Today I continued my Thanksgiving preparations by baking yams. When we were living in California my mother cut out an ad (or maybe she saw it on TV) and ordered a copy of Aunt Bee’s Mayberry Cookbook. My mother loves to cook and loves cookbooks. Not only does this particular cookbook contain literally heart-stopping recipes, it also has pictures from Andy Griffith’s Mayberry show. Because the recipes are very down home, but very unhealthy, I don’t use the cookbook much, but at holidays I figure calories and fat don’t count. Several years ago I was fishing around for a sweet potato recipe that did not involve marshmallows because my husband thinks that they are disgusting prepared that way.
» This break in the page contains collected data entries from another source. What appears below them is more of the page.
Relaxed structures: KTlTe5

In KTlTe5, one Tl atom in 4 was replaced by Si, Hg or Pb. All runs used one cell of 28 atoms, in which the atoms and the lattice relaxed.

KTlTe5 (Cm), relaxed in BEEF-vdW (VASP):
{"group": "Cm", "cell": {"a": 11.446, "b": 9.158, "c": 5.817, "beta": 116.13}, "sites": [["K", "2a", 0.4918, 0.5, 0.9917], ["Te", "2a", 0.1779, 0.5, 0.3353], ["Te", "4b", 0.0799, 0.2571, 0.5785], ["Te", "4b", 0.2686, 0.252, 0.0979], ["Tl", "2a", 0.375, 0, 0.7092]]}

KTlTe5 (Cm), relaxed in r2SCAN+rVV10 (our DFT code):
{"group": "Cm", "cell": {"a": 11.157, "b": 8.831, "c": 5.655, "beta": 116.03}, "sites": [["K", "2a", 0.4942, 0.5, 0.9972], ["Te", "2a", 0.1777, 0.5, 0.3338], ["Te", "4b", 0.0761, 0.2527, 0.576], ["Te", "4b", 0.2722, 0.2475, 0.1006], ["Tl", "2a", 0.3729, 0, 0.7049]]}

Si substituting for Tl in KTlTe5 (Cm), 1 in 4, relaxed in r2SCAN (our DFT code):
28
Lattice="2.4011 9.007 -4.9861 2.4011 -9.007 -4.9861 -11.4155 0 -0.1514" pbc="T T T"
Te 0.506 0 -8.514
Te -1.507 -2.165 -7.359
Te -1.507 2.165 -7.359
Te -7.251 -2.222 -7.261
Te -7.251 2.222 -7.261
Tl -4.263 0 -6.727
Tl 1.802 -4.411 -6.378
Tl 1.802 4.411 -6.378
K -3.369 -4.473 -5.098
K -3.369 4.473 -5.098
K -8.864 0 -4.803
Te -6.213 -6.766 -4.681
Te -0.582 -2.148 -4.705
Te -0.582 2.148 -4.705
Te -6.213 6.766 -4.681
Te -0.21 -6.715 -4.419
Te -6.099 -2.318 -4.45
Te -6.099 2.318 -4.45
Te -0.21 6.715 -4.419
Te -2.118 0 -3.578
Te -7.784 -4.568 -3.473
Te -7.784 4.568 -3.473
Te -9.666 -2.401 -2.277
Te -9.666 2.401 -2.277
Te -4.19 -2.018 -2.069
Te -4.19 2.018 -2.069
Si -5.627 0 -1.053
K -0.025 0 -0.125

Si substituting for Tl in KTlTe5 (Cm), 1 in 4, relaxed in PBEsol (our DFT code):
28
Lattice="2.3333 8.8126 -4.9223 2.3333 -8.8126 -4.9223 -11.0437 0 -0.1257" pbc="T T T"
Te 0.421 0 -8.377
Te -1.494 -2.122 -7.325
Te -1.494 2.122 -7.325
Te -6.932 -2.093 -7.19
Te -6.932 2.093 -7.19
Tl -4.006 0 -6.52
Tl 1.717 -4.297 -6.259
Tl 1.717 4.297 -6.259
K -3.253 -4.332 -5.014
K -3.253 4.332 -5.014
K -8.656 0 -4.773
Te -5.882 -6.731 -4.604
Te -5.882 6.731 -4.604
Te -0.455 -2.177 -4.5
Te -0.455 2.177 -4.5
Te -5.915 -2.205 -4.374
Te -5.915 2.205 -4.374
Te -0.218 -6.465 -4.326
Te -0.218 6.465 -4.326
Te -7.489 -4.55 -3.451
Te -7.489 4.55 -3.451
Te -2.003 0 -3.441
Te -9.424 -2.413 -2.361
Te -9.424 2.413 -2.361
Te -4.06 -1.963 -2.014
Te -4.06 1.963 -2.014
Si -5.569 0 -0.987
K -0.04 0 -0.196

Si substituting for Tl in KTlTe5 (Cm), 1 in 4, relaxed in BEEF-vdW (VASP):
28
Lattice="2.4654 9.1349 -5.0924 2.4654 -9.1349 -5.0924 -11.59 0 -0.0913" pbc="T T T"
Te 0.543 0 -8.665
Te -1.474 -2.202 -7.497
Te -1.474 2.202 -7.497
Te -7.287 -2.238 -7.353
Te -7.287 2.238 -7.353
Tl -4.301 0 -6.8
Tl 1.868 -4.479 -6.532
Tl 1.868 4.479 -6.532
K -3.432 -4.544 -5.231
K -3.432 4.544 -5.231
K -9.002 0 -4.87
Te -0.581 -2.192 -4.782
Te -0.581 2.192 -4.782
Te -6.296 -6.881 -4.711
Te -6.296 6.881 -4.711
Te -0.197 -6.813 -4.461
Te -6.177 -2.356 -4.473
Te -6.177 2.356 -4.473
Te -0.197 6.813 -4.461
Te -2.113 0 -3.633
Te -7.88 -4.637 -3.477
Te -7.88 4.637 -3.477
Te -9.758 -2.438 -2.265
Te -9.758 2.438 -2.265
Te -4.225 -2.026 -2.074
Te -4.225 2.026 -2.074
Si -5.692 0 -1.053
K -0.072 0 -0.208

Si substituting for Tl in KTlTe5 (Cm), 1 in 4, relaxed in r2SCAN+rVV10 (our DFT code):
28
Lattice="2.364 8.835 -4.956 2.364 -8.835 -4.956 -11.2519 0 -0.1566" pbc="T T T"
Te 0.475 0 -8.453
Te -1.485 -2.164 -7.297
Te -1.485 2.164 -7.297
Te -7.153 -2.161 -7.232
Te -7.153 2.161 -7.232
Tl -4.21 0 -6.648
Tl 1.741 -4.363 -6.372
Tl 1.741 4.363 -6.372
K -3.337 -4.373 -5.059
K -3.337 4.373 -5.059
K -8.793 0 -4.848
Te -6.086 -6.689 -4.648
Te -0.542 -2.154 -4.635
Te -0.542 2.154 -4.635
Te -6.086 6.689 -4.648
Te -0.217 -6.54 -4.406
Te -6.006 -2.223 -4.449
Te -6.006 2.223 -4.449
Te -0.217 6.54 -4.406
Te -7.667 -4.485 -3.464
Te -2.083 0 -3.517
Te -7.667 4.485 -3.464
Te -9.505 -2.311 -2.281
Te -9.505 2.311 -2.281
Te -4.13 -2.011 -2.066
Te -4.13 2.011 -2.066
Si -5.591 0 -1.056
K -0.04 0 -0.114

Si substituting for Tl in KTlTe5 (Cm), 1 in 4, relaxed in HSE06 (our DFT code):
28
Lattice="2.4217 9.1091 -4.9039 2.4217 -9.1091 -4.9039 -11.5756 0 -0.1787" pbc="T T T"
Te 0.51 0 -8.35
Te -1.543 -2.143 -7.279
Te -1.543 2.143 -7.279
Te -7.329 -2.252 -7.118
Te -7.329 2.252 -7.118
Tl -4.29 0 -6.766
Tl 1.846 -4.393 -6.281
Tl 1.846 4.393 -6.281
K -3.44 -4.498 -5.036
K -3.44 4.498 -5.036
Te -0.632 -2.124 -4.652
K -8.965 0 -4.685
Te -0.632 2.124 -4.652
Te -6.328 -6.768 -4.646
Te -6.328 6.768 -4.646
Te -0.255 -6.866 -4.365
Te -6.246 -2.405 -4.403
Te -6.246 2.405 -4.403
Te -0.255 6.866 -4.365
Te -2.142 0 -3.55
Te -7.897 -4.631 -3.446
Te -7.897 4.631 -3.446
Te -9.855 -2.481 -2.28
Te -9.855 2.481 -2.28
Te -4.237 -2.008 -1.979
Te -4.237 2.008 -1.979
Si -5.689 0 -0.995
K -0.005 0 -0.141

Hg substituting for Tl in KTlTe5 (Cm), 1 in 4, relaxed in r2SCAN (our DFT code):
28
Lattice="2.3021 9.1146 -5.1187 2.3021 -9.1146 -5.1187 -10.9345 0 -0.1395" pbc="T T T"
K -6.239 0 -10.351
Te 0.289 0 -8.422
Te -6.785 -2.299 -7.488
Te -1.551 -2.179 -7.46
Te -1.551 2.179 -7.46
Te -6.785 2.299 -7.488
Tl 1.55 -4.468 -6.646
Tl -3.914 0 -6.617
Tl 1.55 4.468 -6.646
K -8.618 0 -5.15
K -3.152 -4.496 -5.081
K -3.152 4.496 -5.081
Te -5.606 -6.983 -4.935
Te -5.606 6.983 -4.935
Te -5.91 -2.308 -4.849
Te -5.91 2.308 -4.849
Te -0.436 -6.872 -4.656
Te -0.418 -2.229 -4.66
Te -0.418 2.229 -4.66
Te -0.436 6.872 -4.656
Te -7.479 -4.538 -3.653
Te -7.479 4.538 -3.653
Te -1.989 0 -3.425
Te -9.198 -2.528 -2.485
Te -9.198 2.528 -2.485
Te -3.886 -2.047 -2.061
Te -3.886 2.047 -2.061
Hg -5.937 0 -0.799

Hg substituting for Tl in KTlTe5 (Cm), 1 in 4, relaxed in PBEsol (our DFT code):
28
Lattice="2.2639 8.8746 -5.0321 2.2639 -8.8746 -5.0321 -10.6657 0 -0.0979" pbc="T T T"
Te 0.418 0 -8.277
Te -6.678 -2.177 -7.398
Te -6.678 2.177 -7.398
Te -1.452 -2.146 -7.305
Te -1.452 2.146 -7.305
Tl -3.877 0 -6.554
Tl 1.56 -4.333 -6.492
Tl 1.56 4.333 -6.492
K -3.08 -4.413 -5.012
K -8.378 0 -4.986
K -3.08 4.413 -5.012
Te -5.487 -6.877 -4.76
Te -5.487 6.877 -4.76
Te -5.672 -2.211 -4.615
Te -5.672 2.211 -4.615
Te -0.309 -6.608 -4.507
Te -0.427 -2.214 -4.501
Te -0.427 2.214 -4.501
Te -0.309 6.608 -4.507
Te -7.217 -4.514 -3.574
Te -7.217 4.514 -3.574
Te -2.025 0 -3.371
Te -8.945 -2.464 -2.406
Te -8.945 2.464 -2.406
Te -3.924 -2.04 -2.134
Te -3.924 2.04 -2.134
Hg -5.633 0 -0.797
K 0.009 0 -0.119

Hg substituting for Tl in KTlTe5 (Cm), 1 in 4, relaxed in BEEF-vdW (VASP):
28
Lattice="2.3852 9.2337 -5.2157 2.3852 -9.2337 -5.2157 -11.166 0 -0.0687" pbc="T T T"
Te 0.374 0 -8.54
Te -1.496 -2.204 -7.581
Te -1.496 2.204 -7.581
Te -6.828 -2.318 -7.536
Te -6.828 2.318 -7.536
Tl 1.643 -4.537 -6.772
Tl 1.643 4.537 -6.772
Tl -3.949 0 -6.691
K -3.248 -4.56 -5.241
K -8.811 0 -5.196
K -3.248 4.56 -5.241
Te -5.757 -7.063 -4.957
Te -5.757 7.063 -4.957
Te -6.031 -2.323 -4.833
Te -6.031 2.323 -4.833
Te -0.416 -6.954 -4.688
Te -0.44 -2.266 -4.725
Te -0.44 2.266 -4.725
Te -0.416 6.954 -4.688
Te -7.594 -4.62 -3.624
Te -7.594 4.62 -3.624
Te -1.988 0 -3.457
Te -9.36 -2.561 -2.458
Te -9.36 2.561 -2.458
Te -3.874 -2.115 -2.069
Te -3.874 2.115 -2.069
Hg -6.046 0 -0.857
K -11.126 0 -0.101

Hg substituting for Tl in KTlTe5 (Cm), 1 in 4, relaxed in r2SCAN+rVV10 (our DFT code):
28
Lattice="2.2916 8.8972 -5.0574 2.2916 -8.8972 -5.0574 -10.8928 0 -0.1415" pbc="T T T"
Te 0.298 0 -8.308
Te -6.765 -2.197 -7.399
Te -1.542 -2.181 -7.373
Te -6.765 2.197 -7.399
Te -1.542 2.181 -7.373
Tl 1.539 -4.38 -6.589
Tl -3.901 0 -6.614
Tl 1.539 4.38 -6.589
K -8.621 0 -5.126
K -3.179 -4.367 -5.039
K -3.179 4.367 -5.039
Te -5.599 -6.829 -4.841
Te -5.599 6.829 -4.841
Te -5.888 -2.188 -4.75
Te -5.888 2.188 -4.75
Te -0.417 -6.661 -4.575
Te -0.408 -2.216 -4.579
Te -0.408 2.216 -4.579
Te -0.417 6.661 -4.575
Te -7.425 -4.449 -3.602
Te -7.425 4.449 -3.602
Te -1.977 0 -3.393
Te -9.175 -2.416 -2.448
Te -9.175 2.416 -2.448
Te -3.875 -2.063 -2.051
Te -3.875 2.063 -2.051
Hg -5.854 0 -0.836
K -10.831 0 -0.178

Hg substituting for Tl in KTlTe5 (Cm), 1 in 4, relaxed in HSE06 (our DFT code):
28
Lattice="2.2791 9.2866 -5.1022 2.2791 -9.2866 -5.1022 -10.9375 0 -0.1896" pbc="T T T"
K -6.28 0 -10.202
Te 0.28 0 -8.45
Te -6.842 -2.467 -7.532
Te -6.842 2.467 -7.532
Te -1.517 -2.151 -7.395
Te -1.517 2.151 -7.395
Tl -3.946 0 -6.675
Tl 1.479 -4.531 -6.576
Tl 1.479 4.531 -6.576
K -8.613 0 -5.188
Te -5.626 -7.117 -5.042
K -3.144 -4.593 -5
K -3.144 4.593 -5
Te -5.626 7.117 -5.042
Te -5.923 -2.388 -4.934
Te -5.923 2.388 -4.934
Te -0.468 -7.06 -4.714
Te -0.455 -2.242 -4.718
Te -0.455 2.242 -4.718
Te -0.468 7.06 -4.714
Te -7.517 -4.527 -3.683
Te -7.517 4.527 -3.683
Te -2.095 0 -3.418
Te -9.159 -2.591 -2.513
Te -9.159 2.591 -2.513
Te -3.887 -1.999 -2.107
Te -3.887 1.999 -2.107
Hg -6.055 0 -0.7

Pb substituting for Tl in KTlTe5 (Cm), 1 in 4, relaxed in r2SCAN (our DFT code):
28
Lattice="2.3894 9.0068 -5.1034 2.3894 -9.0068 -5.1034 -11.191 0 -0.067" pbc="T T T"
Te 0.484 0 -8.595
Te -7.065 -2.291 -7.375
Te -7.065 2.291 -7.375
Te -1.392 -2.17 -7.349
Te -1.392 2.17 -7.349
Tl -4.085 0 -6.744
Tl 1.749 -4.471 -6.589
Tl 1.749 4.471 -6.589
K -3.227 -4.502 -5.112
K -3.227 4.502 -5.112
K -8.728 0 -5.033
Te -6.014 -6.759 -4.699
Te -0.496 -2.167 -4.696
Te -0.496 2.167 -4.696
Te -6.014 6.759 -4.699
Te -5.934 -2.29 -4.576
Te -5.934 2.29 -4.576
Te -0.253 -6.734 -4.536
Te -0.253 6.734 -4.536
Te -7.628 -4.484 -3.482
Te -2.076 0 -3.536
Te -7.628 4.484 -3.482
Te -9.339 -2.33 -2.228
Te -3.96 -2.174 -2.188
Te -3.96 2.174 -2.188
Te -9.339 2.33 -2.228
Pb -5.898 0 -1.257
K -0.027 0 -0.028

Pb substituting for Tl in KTlTe5 (Cm), 1 in 4, relaxed in PBEsol (our DFT code):
28
Lattice="2.3716 8.7233 -5.0564 2.3716 -8.7233 -5.0564 -10.917 0 0.0228" pbc="T T T"
Te 0.449 0 -8.477
Te -1.34 -2.144 -7.29
Te -1.34 2.144 -7.29
Te -6.783 -2.174 -7.24
Te -6.783 2.174 -7.24
Tl -3.838 0 -6.581
Tl 1.714 -4.348 -6.526
Tl 1.714 4.348 -6.526
K -3.148 -4.328 -5.047
K 2.345 0 -5.007
K -3.148 4.328 -5.047
Te -5.743 -6.629 -4.514
Te -0.337 -2.206 -4.505
Te -0.337 2.206 -4.505
Te -5.743 6.629 -4.514
Te -0.256 -6.443 -4.438
Te -5.778 -2.121 -4.445
Te -5.778 2.121 -4.445
Te -0.256 6.443 -4.438
Te -7.395 -4.374 -3.389
Te -1.911 0 -3.419
Te -7.395 4.374 -3.389
Te -9.149 -2.246 -2.211
Te -9.149 2.246 -2.211
Te -3.783 -2.118 -2.136
Te -3.783 2.118 -2.136
Pb -5.87 0 -1.319
K -0.049 0 -0.051

Pb substituting for Tl in KTlTe5 (Cm), 1 in 4, relaxed in BEEF-vdW (VASP):
28
Lattice="2.4613 9.123 -5.1976 2.4613 -9.123 -5.1976 -11.3978 0 -0.0075" pbc="T T T"
Te 0.53 0 -8.71
Te -7.118 -2.308 -7.452
Te -1.351 -2.209 -7.456
Te -1.351 2.209 -7.456
Te -7.118 2.308 -7.452
Tl -4.119 0 -6.832
Tl 1.83 -4.527 -6.718
Tl 1.83 4.527 -6.718
K -3.306 -4.555 -5.233
K -3.306 4.555 -5.233
K -8.905 0 -5.115
Te -6.111 -6.858 -4.722
Te -0.496 -2.205 -4.744
Te -0.496 2.205 -4.744
Te -6.111 6.858 -4.722
Te -0.251 -6.822 -4.569
Te -6.04 -2.313 -4.589
Te -6.04 2.313 -4.589
Te -0.251 6.822 -4.569
Te -2.083 0 -3.568
Te -7.74 -4.548 -3.478
Te -7.74 4.548 -3.478
Te -9.464 -2.352 -2.213
Te -3.998 -2.2 -2.192
Te -3.998 2.2 -2.192
Te -9.464 2.352 -2.213
Pb -5.986 0 -1.297
K -0.076 0 -0.105

Pb substituting for Tl in KTlTe5 (Cm), 1 in 4, relaxed in r2SCAN+rVV10 (our DFT code):
28
Lattice="2.3635 8.8331 -5.0702 2.3635 -8.8331 -5.0702 -11.0579 0 -0.0611" pbc="T T T"
Te 0.47 0 -8.53
Te -6.978 -2.227 -7.324
Te -1.364 -2.17 -7.288
Te -6.978 2.227 -7.324
Te -1.364 2.17 -7.288
Tl -4.037 0 -6.694
Tl 1.695 -4.407 -6.571
Tl 1.695 4.407 -6.571
K -3.202 -4.41 -5.081
K -3.202 4.41 -5.081
K -8.653 0 -5.04
Te -5.914 -6.671 -4.643
Te -0.452 -2.174 -4.628
Te -0.452 2.174 -4.628
Te -5.914 6.671 -4.643
Te -0.25 -6.566 -4.509
Te -5.847 -2.204 -4.548
Te -5.847 2.204 -4.548
Te -0.25 6.566 -4.509
Te -2.038 0 -3.477
Te -7.531 -4.399 -3.45
Te -7.531 4.399 -3.45
Te -9.216 -2.236 -2.216
Te -3.901 -2.162 -2.176
Te -9.216 2.236 -2.216
Te -3.901 2.162 -2.176
Pb -5.885 0 -1.28
K -0.044 0 -0.032

Pb substituting for Tl in KTlTe5 (Cm), 1 in 4, relaxed in HSE06 (our DFT code):
28
Lattice="2.4044 9.0731 -5.0313 2.4044 -9.0731 -5.0313 -11.3205 0 -0.094" pbc="T T T"
K -6.51 0 -10.153
Te 0.472 0 -8.491
Te -1.423 -2.149 -7.276
Te -1.423 2.149 -7.276
Te -7.128 -2.317 -7.247
Te -7.128 2.317 -7.247
Tl -4.099 0 -6.746
Tl 1.79 -4.467 -6.518
Tl 1.79 4.467 -6.518
K -3.291 -4.512 -5.051
K -3.291 4.512 -5.051
K -8.849 0 -4.961
Te -6.111 -6.753 -4.654
Te -6.111 6.753 -4.654
Te -0.539 -2.138 -4.644
Te -0.539 2.138 -4.644
Te -0.293 -6.846 -4.5
Te -6.076 -2.338 -4.529
Te -6.076 2.338 -4.529
Te -0.293 6.846 -4.5
Te -7.728 -4.52 -3.451
Te -2.08 0 -3.516
Te -7.728 4.52 -3.451
Te -9.479 -2.398 -2.22
Te -9.479 2.398 -2.22
Te -3.985 -2.177 -2.113
Te -3.985 2.177 -2.113
Pb -5.934 0 -1.313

To me Thanksgiving is a time when it is okay to eat those old fashioned high calories dishes so I pulled out Aunt Bee’s and discovered “Raleigh’s Budding Executive Sweet ‘Tater Casserole.” This recipe is not exactly sugar free; on the contrary, but there are no marshmallows so I made it. My husband says that it’s still pretty sweet for a side dish, but the children fell in love with it. I use yams only because they are prettier. I also double the recipe because it will generously fill a 9X13 inch pan and maybe leave you some to have with leftover turkey. I’m freezing my yams for transport to Ilwaco next week where I will put the whole thing together, but I have also baked the whole thing ahead and frozen it.


Raleigh’s Budding Executive Sweet ‘Tater Casserole


3 C. cooked, mashed sweet potatoes (my daughter-in-law has taken canned yams in her suitcase to make this recipe in Brazil and it worked fine.)
1 C. white sugar
2 eggs
1tsp. vanilla extract (if you use imitation, which you shouldn’t, use twice as much)
1/3 C. milk
½ C. butter
1 C. brown sugar
1/3 C. all-purpose flour
1/3 C. butter
1 C. pecans—chopped


In a mixing bowl combine the sweet potatoes, sugar, eggs, vanilla, milk, and ½ C. butter. Beat until smooth. Turn the mixture into a casserole dish. In a bowl combine brown sugar, flour, and 1/3 C. butter. Crumble the mixture over the potato mixture and sprinkle with pecans. Bake in a 350 degree oven for 30 minutes. You can do this while the turkey is standing.